Stain & Abrasion in Medieval Painted Windows

The use of stain and abrasion techniques in medieval age painted windows.

Craftsman Style

It was by the combination of stain with abrasion that the most elaborately varied effects were produced. The painter could now not only stain his blue glass green (and just so much of it as he wanted green), but he could abrade the blue, so as to get both yellow, where the glass was stained, and white where it was not. Thus on the same piece of glass he could depict among the grass white daisies and yellow buttercups and bluebells blue as nature, he could give even the yellow eye of the daisy and its green calyx ; and, by judicious modification of his stain, he could make the leaves of the flowers a different shade of green from the grass about them. The drawing of the flowers and leaves and blades of grass, it need hardly be said, he would get in the usual way, tracing the outline with brown, slightly shading with half tint, and painting out only just enough of the ground to give value to his detail.

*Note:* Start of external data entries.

Relaxed crystal structures

Mg4ZrN4 (P-1), relaxed in r2SCAN:
{"group": "P-1", "cell": {"a": 5.596, "b": 5.639, "c": 8.385, "alpha": 70.53, "beta": 81.18, "gamma": 67.37}, "sites": [["Mg", "2i", 0.2175, 0.3341, 0.2824], ["Mg", "2i", 0.2402, 0.5535, 0.9287], ["Mg", "2i", 0.2445, 0.9963, 0.0808], ["Mg", "2i", 0.2572, 0.7359, 0.5003], ["Zr", "2i", 0.2306, 0.1092, 0.7172], ["N", "2i", 0.0056, 0.0846, 0.3043], ["N", "2i", 0.0219, 0.3168, 0.8826], ["N", "2i", 0.3465, 0.3388, 0.4947], ["N", "2i", 0.4952, 0.8009, 0.8993]]}

MgWN2 (P-6m2), relaxed in r2SCAN:
{"group": "P-6m2", "cell": {"a": 2.904, "c": 5.398}, "sites": [["W", "1a", 0, 0, 0], ["N", "2h", "1/3", "2/3", 0.24], ["Mg", "1f", "2/3", "1/3", 0.5]]}

MgWN2 (P63/mmc), relaxed in r2SCAN:
{"group": "P6_3/mmc", "cell": {"a": 2.896, "c": 10.884}, "sites": [["Mg", "2a", 0, 0, 0], ["W", "2b", 0, 0, 0.25], ["N", "4f", "1/3", "2/3", 0.1292]]}

MgRe2N4 (Pnnm), relaxed in r2SCAN:
{"group": "Pnnm", "cell": {"a": 10.932, "b": 4.838, "c": 2.829}, "sites": [["Mg", "2a", 0, 0, 0], ["Re", "4g", 0.2428, 0.3468, 0], ["N", "4g", 0.1399, 0.6904, 0], ["N", "4g", 0.3684, 0.6674, 0]]}

MgRe2N4 (P-3m1), relaxed in r2SCAN:
{"group": "P-3m1", "cell": {"a": 2.845, "c": 10.421}, "sites": [["Mg", "1a", 0, 0, 0], ["N", "2d", "1/3", "2/3", 0.1305], ["Re", "2d", "2/3", "1/3", 0.2571], ["N", "2d", "1/3", "2/3", 0.3708]]}

MgRe2N4 (Pbcn), relaxed in r2SCAN:
{"group": "Pbcn", "cell": {"a": 11.05, "b": 5.593, "c": 4.861}, "sites": [["Mg", "4c", 0, 0.1733, 0.25], ["Re", "8d", 0.251, 0.1257, 0.5941], ["N", "8d", 0.1343, 0.119, 0.9281], ["N", "8d", 0.1383, 0.6259, 0.9276]]}

MgRe2N4 (P63/mmc), relaxed in r2SCAN:
{"group": "P6_3/mmc", "cell": {"a": 5.624, "c": 11.648}, "sites": [["Mg", "4f", "1/3", "2/3", 0.028], ["Re", "2b", 0, 0, 0.25], ["Re", "6h", 0.4998, -0.0004, 0.25], ["N", "4f", "2/3", "1/3", 0.1441], ["N", "12k", 0.168, 0.336, 0.1423]]}
Relaxed structures from a DFT study of these cases:
- H2 adsorbed on methylated amorphous SiO2 (a model of SiOCH), with 2.8 Si-CH3 and 1.4 OH per nm², carrying the product of Ru(chd)(CO)3 → Ru(chd)(CO)2* + CO
- the reaction Ru(chd)(CO)2* + H2 → Ru(chd)(CO)2(H2) (which leaves the surface) on methylated amorphous SiO2 (a model of SiOCH), with 2.8 Si-CH3 and 1.4 OH per nm², carrying the product of Ru(chd)(CO)3 → Ru(chd)(CO)2* + CO
- the reaction Ru(chd)(CO)2* + H2 → RuH(CO)2(chd·H)* (and then RuC8H10O2 leaves to the gas) on methylated amorphous SiO2 (a model of SiOCH), with 2.8 Si-CH3 and 1.4 OH per nm², carrying the product of Ru(chd)(CO)3 → Ru(chd)(CO)2* + CO
- the reaction Ru(chd)(CO)2* + H2 → Ru(chd)(CO)(H2)* + CO on methylated amorphous SiO2 (a model of SiOCH), with 2.8 Si-CH3 and 1.4 OH per nm², carrying the product of Ru(chd)(CO)3 → Ru(chd)(CO)2* + CO

They can include metastable forms and reference structures, such as a clean host or a free molecule. Learned potentials proposed many of the starting structures, and made any amorphous part.

A slab (C12H28O58RuSi29), relaxed in r2SCAN+rVV10 with the first 34 atoms held:
128
Lattice="12.0481 0 0 -0.1842 12.0409 0 0 0 30" pbc="T T F"
H 6.495 8.504 6
H 1.397 2.37 6.221
H 5.891 4.253 6.189
H 11.44 11.547 6.235
O 0.269 11.591 6.618
O 0.771 2.226 6.933
O 8.161 3.645 7.092
H 10.633 4.226 7.212
Si 6.606 3.958 7.436
Si 6.571 8.685 7.449
Si 0.771 0.764 7.654
O 7.192 10.182 7.744
H 2.94 4.14 7.884
Si 9.444 3.98 8.027
O 5.941 2.668 8.148
O 7.549 7.546 8.092
O 5.076 8.57 8.086
O 2.237 0.405 8.21
O 6.488 5.182 8.481
O 9.145 0.083 8.704
O 11.695 0.874 8.784
O 9.067 5.368 8.81
O 3.884 10.753 8.875
O 9.703 2.679 8.951
Si 7.654 6.183 8.968
Si 7.948 10.878 9.001
Si 3.326 0.06 9.346
Si 10.2 1.178 9.301
Si 4.285 9.267 9.312
O 8.806 9.659 9.647
O 2.968 8.441 9.835
O 6.863 11.426 10.101
O 5.329 9.28 10.562
O 2.308 11.819 10.685
Si 3.019 4.297 9.328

In spite of the tediousness of the process, abrasion was now largely used not only for the purpose of getting here and there a spot of white, as in the eyes of some fiery devil in the representation of the Last Judgment, but extensively in the form of diaper work, oftenest in the forms of dots and spots (the spotted petticoat of the woman taken in adultery in one of the windows at Arezzo seems happily chosen to show that she is a woman of the people), but also very frequently in the form of scroll or arabesque, stained to look like a gold tissue, or even to represent a garment stiff with embroidery and pearls. Often the pattern is in gold-and-white upon ruby or deep golden-brown, or in white-and-gold and green upon blue, and so on. In heraldry it is no uncommon thing to see the ground abraded and the charge left in ruby upon white. Sometimes a small head would be painted upon ruby glass, all of the colour being abraded except just one jewel in a man's cap.